“Next time, I’d like some herbs in mine.”
That’s what I think I heard my boss mumble over the symphony of oohing, aahing, lipsmacking and marriage proposals emanating from a group of my co-workers who were huddled around my friend’s cubicle, snacking on a small button of chevre that I’d brought in for them yesterday.
My co-workers love cheese as much, if not more, than the general human population, but they wouldn’t go this gaga over just any goat cheese I’d purchased from the Greenmarket. No, I’d brought in some of the chevre the Boy and I had made last weekend.
It was nice to bask in their praise. My job is pivotal, but oftentimes thankless. If I do it right, no one should ever have to think about me, but when something goes wrong, wham, there I am, directly in the line of fire. So it was nice to bask in their adoration for a few minutes, especially since it was barely warranted.

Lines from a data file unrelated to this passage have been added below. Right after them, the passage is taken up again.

DFT results

* gaseous C4H2, name: butadiyne: r2SCAN-D4//ωB97X-D3(BJ) adiabatic ionization energy 9.68 eV
* anatase titanium dioxide (#141), substitutional Bi impurity at the Ti site (Bi_{Ti}), lowest formation energy configuration for each q: HSE (remark: not checked against measurements) change in formation energy at a hydrostatic volume change of -1.5% (charge +1, Fermi level at the valence band top) 228 meV, change in formation energy at -2% biaxial strain in the (001) plane (charge +1, Fermi level at the valence band top) 175 meV, change in formation energy at -1% strain under uniaxial stress along [100] (charge +1, Fermi level at the valence band top) 35 meV
* interstitial H in amorphous In-Ga-Zn oxide (In:Ga:Zn = 4:2:3), mean over 5 sites with 2 In + 1 Zn around the hydroxyl's O: HSE (remark: a learned potential made the glass; not checked against measurements) lowest single-hop barrier (charge +1, the proton moves to another O) 0.71 eV
* Fe (Im-3m), 1/2⟨111⟩ 71° mixed dislocation, Burgers vector 1/2⟨111⟩, line along ⟨111⟩, glide plane (110), dipole array with cores 21 Å apart: r2SCAN on RPBE geometries (remark: not checked against measurements) line energy (core and elastic parts) 0.950 eV/Å
* wurtzite gallium nitride, substitutional Ge impurity at the N site (Ge_{N}), spin state with total moment 3 μB for defect charge +2 and 2 μB for defect charge +1, metastable form of the defect at charge +1: r²SCAN (remark: the carrier changes its orbital on the way; such barriers missed their lab check, and real ones can be far lower) Marcus capture barrier (electron capture at charge +2) 1.30 eV, classical capture barrier from the configuration-coordinate curves (hole capture at charge +1) 0.01 eV, Marcus capture barrier (hole capture at charge +1) 0.01 eV
* isolated slab with 6 metal-atom layers built from bulk P42/nmc Hf0.5Zr0.5O2 in the (110) orientation, indexed with a = 3.6 Å, b = 3.6 Å, c = 5.2 Å, alternating Hf/Zr layers, coverage of 2 HCl per 26 Å² surface cell on each side: HSE06 on r2SCAN+rVV10 geometries (remark: not checked against measurements; it may have no barrier to the lower form; sensitive to the arrangement of H; only metastable; the k-mesh can miss a band edge) ionisation energy (mean of both faces) 8.71 eV, electron affinity (mean of both faces) 3.73 eV, calculated band gap (counting any surface states) 4.98 eV
* amorphous ternary oxide containing indium and gallium in a mole ratio of 1 to 2, metal with a share of the trapped electrons at interstitial H (charge -1; with two electrons trapped on metals): LAK ΔSCF on r2SCAN geometries (remark: not checked against measurements; a learned potential made the glass; without the cell's charged background, about 0.2 eV higher per unit of positive charge; some sites may ionize in a larger cell; most sites include a lasting rearrangement of the glass; most sites are probably less stable than at charge +1) core-level In 3d binding-energy shift (relative to its element's mean in the defect-free film, mean over 12 sites where that is In) -0.44 eV, core-level In 3d binding-energy shift (relative to its element's mean in the defect-free film, lowest of 12 sites where that is In) -0.99 eV, core-level In 3d binding-energy shift (relative to its element's mean in the defect-free film, highest of 12 sites where that is In) 0.32 eV, core-level In 3d binding-energy shift (relative to its element's mean in the defect-free film, mean over the 3 sites where it's bonded to 3 O) -0.17 eV, core-level In 3d binding-energy shift (relative to its element's mean in the defect-free film, mean over the 5 sites where it's bonded to 4 O) -0.52 eV, core-level In 3d binding-energy shift (relative to its element's mean in the defect-free film, mean over the 3 sites where it's bonded to 5 O) -0.56 eV
* pair of neutral Cd and Hg atoms in vacuum, lowest potential curve found, separated-atom asymptote set to zero: scalar-relativistic MP2 (remark: not checked against measurements) interaction energy (1.5 Å apart) 40.86 eV, interaction energy (1.6 Å apart) 26.82 eV, interaction energy (1.8 Å apart) 11.56 eV, interaction energy (2 Å apart) 4.949 eV, interaction energy (2.2 Å apart) 2.080 eV, interaction energy (2.4 Å apart) 0.834 eV
* amorphous InGaZnO4 of low density (5.24 g/cm³), O atom (bonded to 1 In and 2 Ga; 3.71 Å from the defect) at interstitial H (charge -1; as a hydroxyl; nearest metals Zn at 2.5 Å, Ga at 2.5 Å, In at 2.6 Å, In at 2.7 Å and Zn at 3.0 Å): HSE06 on r2SCAN geometries (remark: such values missed their lab check; a learned potential made the glass; metals trap two of the electrons, and in HSE06 such forms are almost never as stable as charge +1; includes a lasting rearrangement of the glass) quadrupole coupling C_Q of ¹⁷O 5.79 MHz
* (213) twin boundary in θ-CuAl2: GGA-PBEsol (remark: not checked against measurements; sensitive to the k-points; may depend on the cell's size) grain boundary energy 0.366 J/m²
* 5-layer stack of WS2 in AbA BcB CaC AbA BaB stacking, stacking written from the bottom layer up, anion sites capitalized: LDA (remark: not checked against measurements) calculated band gap 0.91 eV
* an isolated pair of neutral F and Sr atoms, lowest electronic state found, relative to the separate atoms: scalar-relativistic ωB97M-V (remark: not checked against measurements) interaction energy (0.15 Å apart) 11266.9 eV, interaction energy (0.2 Å apart) 6608.8 eV, interaction energy (0.25 Å apart) 4194.0 eV, interaction energy (0.3 Å apart) 2757.0 eV, interaction energy (0.35 Å apart) 1877.3 eV, interaction energy (0.4 Å apart) 1323.0 eV
* wurtzite AlN with 25% Nd on the cation sublattice, fully relaxed, single Al36Nd12N48 SQS, single domain: LDA (remark: the same calculation in r2SCAN+rVV10 missed its lab check) piezoelectric constant d33 10.0 pm/V, piezoelectric constant d31 -4.9 pm/V, piezoelectric constant d15 -8.6 pm/V, piezoelectric constant d33,f of a clamped film (along c) 5.91 pm/V
* gaseous AlOCl2, name: dichlorooxoaluminium: ωB97X-D3(BJ) harmonic wavenumber (mode 1 of 6 in ascending order) 146 cm-1, harmonic wavenumber (mode 2 of 6 in ascending order) 169 cm-1, harmonic wavenumber (mode 3 of 6 in ascending order) 224 cm-1, harmonic wavenumber (mode 4 of 6 in ascending order) 442 cm-1, harmonic wavenumber (mode 5 of 6 in ascending order) 647 cm-1, harmonic wavenumber (mode 6 of 6 in ascending order) 846 cm-1
* 4H-silicon carbide (#186), Ti at an interstitial site (Ti_{i}), 4H polytype, charge +2, spin 1, about C3v symmetry, nucleus: Ti with 6 C at 2.09 to 2.34 Å and 6 Si at 2.22 to 2.53 Å, part of the defect and with the most spin: r2SCAN on HSE06 geometries (remark: not checked against measurements) quadrupole coupling eQVzz/h of ⁴⁷Ti 33.7 MHz
* F-substituted ZnO (P63mc, O-site dopant fraction 6.25%, dopant concentration 2.6×10²¹ cm⁻³), periodically repeated neutral dopants, lattice constants fixed at the undoped r2SCAN values, no SOC: HSE06 on r2SCAN geometries (remark: not checked against measurements) shift of the valence band edge on doping (aligned at the host's cores) -0.037 eV, spectral weight kept by the valence band edge 84 %, share of the valence band edge on F 0.1 %, shift of the conduction band edge on doping (aligned at the host's cores) -0.424 eV, spectral weight kept by the conduction band edge 98 %, share of the conduction band edge on F 1.7 %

How could my well-earned moment of idolatry be unwarranted? Because making chevre is so easy. The hardest part is finding the milk.
I started with my favorite goat cheese lady at the Greenmarket, but alas, the state of New York has a set of prohibitively expensive regulations that forbids her and many other small goat farmers to bottle their milk. I guess that’s why you see so many people selling goat’s cheeses and products at the greenmarkets, but no milk. Sigh.
I finally tracked down some half-gallons at Whole Foods. Each one was about $7, but one jug made more than a pound of cheese. If a 4 oz. Medallion of Coach Farm’s chevre is $6 at Fresh Direct, and there’s 16 ozs. in a pound, that’s $24, subtract the price of the milk and $1 for the culture packet, and… What? Hello! A savings of $16! I’d say that’s a good result!
So, if making your own goat’s cheese is both cost effective and easy, why does no one tell us this when we first earn our foodie stripes? Bah! It’s a conspiracy I tell you! If they let on to how easy it is we’d never pay a premium for it.
So, how easy is it to make your own chevre? Allow me to explain.
Once the milk was procured, it rode the subway home with me, where one half gallon was dumped immediately into a large non-reactive pot and brought up to 86°F. We added a packet of starter culture, stirred well and then poured the inoculated milk into a Tupperwear container that it sat in overnight and got all good and goaty. The next morning we strained the curds, let them drip for a few hours, salted them and packed the cheese into molds. And then we were done.
Et voila, that’s it. That’s all there is to making chevre at home!
With the other half-gallon I made some goat’s milk feta. This was a little more complicated (but not much) and is still brining in the fridge. I did learn one very important lesson while making my feta. If you make your own cheese and use rennet, do not use municipal water supply water to dissolve the rennet. It will kill it. I found this out the hard way. Now you have been warned.
Yep, getting the mail out of the mailbox is more strenuous than making goat cheese!
Sure there’s some more complicated ones in our future, like a fresh French style cheese that needs a starter culture that must be cultivated, much like a poolish. Aside from time and the need to, say, maybe purchase a mini wine fridge in which to age cheeses and a few packets of mold, making cheese at home is silly easy and easy on the wallet.
The preconception that making your own cheese is difficult and expensive must be another one of those myths hoisted upon us by the agribusiness giants. They’ve convinced us that making bread takes too much time and isn’t worth it (wrong), and that beans from cans are easier and better (wrong), and that couscous is supposed to be sticky and gross (wrong), and that biscuits are supposed to pop out of a cardboard tube (so very wrong) and that cheese should be bright orange and individually wrapped. Wrongwrongwrongwrongwrong.
Commodities prices are skyrocketing due to a complicated, global game of Risk that’s inflating the prices of commercially manufactured milk, cereal and bread. Heck, it’s gotten so bad that the Italians have called for a pasta strike. But the price of milk from a cow, sheep or goat that grazes on grass probably hasn’t gone up a dollar.
So get out there my fellow foodies! Do your part to fight global warming, our dependence on Middle Eastern oil and support a local farmer all in one fell swoop. Make your own cheese!
P.S. Sorry the pictures aren’t better, cheese is really hard to photograph.